Simple Filter Generation

I sometimes explain concepts to my students. Then I forget the code and the next time round, I have to redo it. Take this post as an extended memory-post. In this case I showed what filter-ringing artefacts could look like. This is especially important for EEG preprocessing where filtering is a standard procedure.

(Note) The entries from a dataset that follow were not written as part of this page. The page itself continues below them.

With WC, we obtain for N at the O position (next to 1 Ti) in monoclinic K2Ti2O5 (potassium dititanate) in C2/m, no. 12 (1 out of 20) a theoretical largest gap near EF of 1.948 eV and a theoretical gap between the highest occupied and lowest unoccupied levels of 0.422 eV.
Calculations on the (110) cubic Cs2NaTiBr6 surface in Fm-3m, no. 225 (7.7-Å-thick slab) with HSE06 (remark: doubtful) yield an E_vac − E_VBM of 6.07 eV.
Calculations on the (010) orthorhombic In2TeMoO8 surface in Cmmm, no. 65 (10.4-Å-thick slab) with GAM (remark: doubtful) yield a vacuum work function of 5.37 eV.
Calculations on monoclinic La4Pd2Sn5 in C2/m, no. 12 with HSE06 (remark: doubtful: it includes the strain energy of another functional's geometry) yield a formation energy per atom of -1.00 eV per atom.
Calculations on the (110) tetragonal LaSc2Al3 surface in P4/mmm, no. 123 (7.3-Å-thick slab) with r2SCAN yield a theoretical band gap of 0.00 eV.
Calculations on the (110) tetragonal Ni3Cu surface in P4/mmm, no. 123 (7.0-Å-thick slab) with HSE06 yield a theoretical band gap of 0.00 eV.
With r2SCAN, we obtain for the (10-10) hexagonal Ta2Mn3Si surface in P6_3/mmc, no. 194 (12.5-Å-thick slab) a DOS within ~0.2 eV of EF of 0.710 states/eV per atom, a spin polarization near the Fermi level of 7.88 % and a largest on-site spin moment of 3.862 Bohr magnetons.
With r²SCAN+SOC, we obtain for the (100) monoclinic Ti4Ta4W3 surface in C2/m, no. 12 (14.4-Å-thick slab) (remark: doubtful: it includes the strain energy of another functional's geometry) a surface energy per unit area of 2.21 J/m².
With rVV10, we obtain for orthorhombic MoSi2 (molybdenum disilicide) in Pnma, no. 62 a DOS within ~0.4 eV of EF of 0.113 states/eV per atom.
With r²SCAN+SOC, we obtain for Sc at the Hf position (6-fold site) in monoclinic Hf3Co4Ge2Si2 in C2/m, no. 12 (1 out of 9) (remark: doubtful: it includes the strain energy of another functional's geometry) a substitution energy E_sub of -0.29 eV.
Calculations on the (110) tetragonal Ag3Cu2 surface in I4/mmm, no. 139 (7.9-Å-thick slab) with HSE12s yield a theoretical band gap of 0.00 eV.
With SevenNet-l3i5 (machine-learned potential), we obtain for rhombohedral YZrTiNi9 in R3m, no. 160 a formation energy per atom of -0.42 eV per atom.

r2SCAN+rVV10 predicts that tetragonal ordered AlSb<sub>0.8</sub>P<sub>0.2</sub> (space group I4/mmm, #139) has a density of 4.94 g/cm3, an E<sub>hull</sub> (compound itself excluded from the hull) of 340 meV atom⁻¹, a cohesive energy (E<sub>coh</sub>) of 3.34 eV atom⁻¹ and a density of states at the Fermi level of 0.49 per eV per atom.
r²SCAN gives BaMnTaN3 (space group Pna21) a density of 7.11 g/cm3, an E<sub>hull</sub> (compound itself excluded from the hull) of -6 meV atom⁻¹ and a cohesive energy (E<sub>coh</sub>) of 5.72 eV atom⁻¹.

First-principles data

When the Ge_Si–V_N pair in beta-Si3N4 (charge 0, spin 1/2, on the N site with 3 Si at a mean 1.73 Å, about Cs symmetry, nucleus: N with 2 Si at 1.72 Å and 1 Ge at 1.95 Å, 3.02 Å from the atom with the most spin) is calculated with DFT-HSE06, the Np↑ − Np↓ in the atom's PAW sphere is 0.024 electrons. We ran DFT-HSE06 on the F_i–F_i pair in low quartz (SiO2) (charge -1, spin 1/2, about C1 symmetry, nucleus: O with 2 Si at 1.63 to 1.75 Å, 2.25 Å from the atom with the most spin) (remark: this charge is never the stable one; HSE06, which gave the structure, may spread the hole too far) and found that its Np↑ − Np↓ in the atom's PAW sphere is 0.305 electrons. We ran DFT-HSE06 on Al on Hf's site next to a vacancy of O in monoclinic HfO2 (space group P21/c) (charge 0, spin 1/2, on the O site with 3 Hf at a mean 2.08 Å, about C1 symmetry, nucleus: O with 3 Hf at 2.06 to 2.10 Å, 2.1 Å from the atom with the most spin) and found that its Np↑ − Np↓ in the atom's PAW sphere is 0.008 electrons. We ran DFT-HSE06 on the N_O–H_i pair in alpha-Al2O3 (charge -1, spin 1/2, about C1 symmetry, nucleus: O with 4 Al at 1.85 to 1.94 Å and 1 H at 2.03 Å, 2.03 Å from the atom with the most spin) (remark: this charge is never the stable one) and found that its Np↑ − Np↓ in the atom's PAW sphere is 0.041 electrons.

At the CAM-B3LYP level, a Zr-on-Hf substitution in hafnium nickel aluminum antimonide Hf2Ni2AlSb (space group Fdd2) (1 in 8) shows a calculated widest gap near the Fermi level of 2.854 eV and a calculated gap between filled and empty levels of 2.854 eV.

At the DFT (LDA) level, the neutral Cu self-interstitial in beryllium copper chloride BeCu2Cl4 (space group I-42m) (35-atom cell) (remark: doubtful: the moment doesn't fit the electron count, so bands are partly filled on this k-mesh) shows a calculated widest gap near the Fermi level of 0.980 eV and a calculated gap between filled and empty levels of 0.000 eV.

According to PBE0+SOC, a Sb-on-Bi substitution (3-fold site) in Bi2Te2S (space group P-1) (1 in 12) (remark: doubtful: the cells may differ in a second way, such as a distortion that only some of them made, so their differences needn't come from the stated change) has a calculated widest gap near the Fermi level of 0.882 eV and a calculated gap between filled and empty levels of 0.882 eV. In the lab, undoped Bi2Te2S (R-3m) shows a band gap of 0.22 eV (polycrystal, from the Seebeck coefficient against temperature).

According to DD-r2SCANH, delafossite AgAlO2 (space group R-3m) has a calculated widest gap near the Fermi level of 3.167 eV and a calculated gap between filled and empty levels of 3.167 eV. Measurements on AgAlO2 (R-3m) find an optical gap of 3.6 eV (powder, diffuse reflectance).

According to DD-RSH-CAM, a Tl-on-Al substitution in chalcopyrite copper aluminium diselenide (space group I-42d) (1 in 10) has a calculated widest gap near the Fermi level of 2.080 eV and a calculated gap between filled and empty levels of 2.080 eV. In experiments on undoped CuAlSe2 (chalcopyrite, I-42d), the band gap is 2.7 eV (298 K).

According to hybrid DFT (HSE06), chalcopyrite copper indium sulfide (space group I-42d) has a calculated widest gap near the Fermi level of 1.315 eV and a calculated gap between filled and empty levels of 1.315 eV. As measured, it has a band gap of 1.53 eV (chalcopyrite, 300 K).

According to DFT (LDA), Cd6S4SeTe (space group R3) has a calculated widest gap near the Fermi level of 0.509 eV and a calculated gap between filled and empty levels of 0.509 eV.

According to hybrid DFT (HSE06), a Ge-on-Sb substitution in ordered In0.25Ga0.75P0.75Sb0.25 (space group Pmm2) (1 in 4) has a calculated widest gap near the Fermi level of 0.342 eV and a calculated gap between filled and empty levels of 0.000 eV.

According to r2SCAN+D3(BJ), the neutral F interstitial in francium rubidium silver arsenide FrRb2Ag3As2 (space group R-3m) (32-atom cell) has a calculated widest gap near the Fermi level of 0.925 eV and a calculated gap between filled and empty levels of 0.000 eV.

At the vdW-DF-C09 level, a neutral Hg-site vacancy (next to 4 Se) in ordered Cd0.625Hg0.375Se0.75Te0.25 (space group P1) (32-atom cell) shows a calculated widest gap near the Fermi level of 0.334 eV and a calculated gap between filled and empty levels of 0.000 eV.

At the DFT (LDA) level, GaAl5P4As2 (space group Cm) shows a calculated widest gap near the Fermi level of 1.437 eV and a calculated gap between filled and empty levels of 1.437 eV.

According to MGGAC, the neutral H interstitial in SrNiTeO6 (space group P312) (27-atom cell) has a calculated widest gap near the Fermi level of 1.004 eV and a calculated gap between filled and empty levels of 1.004 eV.

According to CAM-B3LYP, Zr substituting for Al in AlN (space group F-43m) (1 in 27) has a calculated widest gap near the Fermi level of 6.086 eV and a calculated gap between filled and empty levels of 0.000 eV. Measurements on undoped AlN (zinc blende, F-43m) find a band gap of 5.34 eV (indirect).

According to hybrid DFT (HSE06), a S-on-O substitution (next to 1 Lu and 2 Ta) in lutetium tantalate (space group C2/m) (1 in 24) has a calculated widest gap near the Fermi level of 4.348 eV and a calculated gap between filled and empty levels of 4.348 eV.

According to hybrid DFT (HSE06), a neutral Bi-site vacancy in strontium aluminum bismuth oxide Sr2AlBiO6 (space group P21/c) (40-atom cell) (remark: doubtful: two programs disagree under PBEsol) has a calculated widest gap near the Fermi level of 0.842 eV and a net spin moment of the cell of 5 μB.

At the r2SCANh level, the bismuth gallium oxide BiGaO3 (space group P21/c) shows a calculated widest gap near the Fermi level of 4.255 eV and a calculated gap between filled and empty levels of 4.255 eV.

At the MVS level, K2WO3S (space group P-1) shows a calculated widest gap near the Fermi level of 4.331 eV and a calculated gap between filled and empty levels of 4.331 eV.

At the HLE16 level, cinnabar (mercuric sulfide) shows a calculated widest gap near the Fermi level of 1.904 eV and a calculated gap between filled and empty levels of 1.904 eV. When it is measured, the band gap is 2.0 eV (α (cinnabar, hexagonal)).

According to HSE06+D3(BJ), neutral Zr on the Hf site in ordered Hf0.5Zr0.5Se1.5Te0.5 (space group C2/m) (36-atom cell) has a calculated widest gap near the Fermi level of 0.379 eV and a calculated gap between filled and empty levels of 0.379 eV.

According to HSE06+D3(BJ), a S-on-O substitution (site 3 of 6) in cadmium tin zinc oxide CdSn3Zn2O6 (space group Pm) (1 in 12) has a calculated widest gap near the Fermi level of 0.725 eV and a calculated gap between filled and empty levels of 0.725 eV.

According to HSE06+D3, a neutral Mg interstitial in Mg3CdSn2O6 (space group Pm) (24-atom cell) has a calculated widest gap near the Fermi level of 1.006 eV and a calculated gap between filled and empty levels of 1.006 eV.

According to TM, zinc germanium nitride (space group I-42d) has a calculated widest gap near the Fermi level of 1.633 eV and a calculated gap between filled and empty levels of 1.633 eV. Experimentally, ZnGeN2 (Pna21) has a band gap of 3.4 eV (vapor-liquid-solid grown, photoluminescence).

At the DFT (r2SCAN) level, an I-on-Te substitution (site 1 of 2) in ordered AgInSe0.5Te1.5 (space group C2) (8.33% I) shows a calculated widest gap near the Fermi level of 0.465 eV and a calculated gap between filled and empty levels of 0.000 eV.

At the hybrid DFT (HSE06) level, TlSe-type In0.5Ga0.5Te (space group I4/mcm) shows a calculated widest gap near the Fermi level of 0.226 eV and a calculated gap between filled and empty levels of 0.226 eV.

At the Hartree-Fock level, neutral K on the Na site in potassium sodium sulfide KNaS (space group P4/nmm) (24-atom cell) shows a calculated widest gap near the Fermi level of 9.761 eV and a calculated gap between filled and empty levels of 9.761 eV.

According to MN15, an As-on-N substitution (next to 2 Al and 2 Ga) in Ga3Al2N2P3 (space group Cm) (1 in 6) has a calculated widest gap near the Fermi level of 2.630 eV and a calculated gap between filled and empty levels of 2.630 eV.

According to r2SCANh, Tl11HgNb4S16 (space group I-4m2) has a calculated widest gap near the Fermi level of 1.092 eV, a calculated gap between filled and empty levels of 0.796 eV and a largest spin moment on one atom of 0.333 μB.

At the HISS level, an I-on-Br substitution (site 1 of 4) in molybdenum tribromide (space group Pmmn) (1 in 24) shows a calculated widest gap near the Fermi level of 3.637 eV, a calculated gap between filled and empty levels of 3.637 eV, a net spin moment of the cell of 0.000 μB and a largest spin moment on one atom of 2.292 μB.

According to B1WC, a neutral Se-site vacancy (next to 3 Pb and 3 Sn) in Pb3Sn3S4Se2 (space group P3m1) (36-atom cell) (remark: doubtful: the cells may differ in a second way, such as a distortion that only some of them made, so their differences needn't come from the stated change) has a calculated widest gap near the Fermi level of 0.843 eV and a calculated gap between filled and empty levels of 0.843 eV.

According to SCAN+rVV10, InCrO3 (space group R-3) has a calculated widest gap near the Fermi level of 2.066 eV and a calculated gap between filled and empty levels of 2.066 eV.

At the hybrid DFT (HSE06) level, PbFCl-type calcium hydride chloride shows a calculated widest gap near the Fermi level of 5.034 eV and a calculated gap between filled and empty levels of 5.034 eV.

At the WC level, MgCdSi2P4 (space group I-4) shows a calculated widest gap near the Fermi level of 1.403 eV and a calculated gap between filled and empty levels of 1.403 eV.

First-principles data

According to SevenNet-l3i5 (machine-learned potential), BiAs3Se3O4 (Amm2) (remark: doubtful: the cell and its end members may not have kept one structure) has an E_mix (ref. Bi₄Se₃O₄ and As₄Se₃O₄, both Amm2) of 28.42 meV/atom.
At the r²SCAN level, Bi₃AsSe₃O₄ (Amm2) (remark: doubtful: the cell and its end members may not have kept one structure) shows an E_mix (ref. Bi₄Se₃O₄ and As₄Se₃O₄, both Amm2) of -20.77 meV/atom.
At the SevenNet-l3i5 (machine-learned potential) level, Bi₂As₂Se₃O₄ (Amm2) (remark: doubtful: the cell and its end members may not have kept one structure) shows an E_mix (ref. Bi₄Se₃O₄ and As₄Se₃O₄, both Amm2) of 24.95 meV/atom.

A good introduction to filtering can be found in this slides by andreas widmann or this paper by andreas widmann

Impulse with noise

I simulated as simple impulse response with some additional noise. The idea is to show the student that big spikes in the EEG-data could result in filter-ringing that is quite substantial and far away from the spike.

The filter

This is the filter I generated. It is a BAD filter. It shows huge passband ripples. But for educational purposes it suits me nice. I usually explain what passbands, transitionband, stopband, ripples and attenuation means.

The code

“`matlab
fs = 1000;
T = 2;
time = 0:1/fs:T-1/fs;

data = zeros(length(time),1);
% data(end/2:end) = data(end/2:end) + 1;
data(end/2) = data(end/2) + 1;
data = data + rand(size(data))*0.02;

subplot(2,1,1)
plot(data)

filtLow = designfilt(‘lowpassfir’,’PassbandFrequency’,100, …
‘StopbandFrequency’,110,’PassbandRipple’,0.5, …
‘StopbandAttenuation’,65,’SampleRate’,1000);

subplot(2,1,2)

% 0-padding to get the borders right
data = padarray(data,round(filtLow.filtord));

% Filter twice to get the same phase(non-causal)
a = filter(filtLow,data);
b = filter(filtLow,a(end:-1:1));
b = b(round(filtLow.filtord)+1:end – round(filtLow.filtord));
plot(b)

fvtool(filtLow) % to look at the filter

“`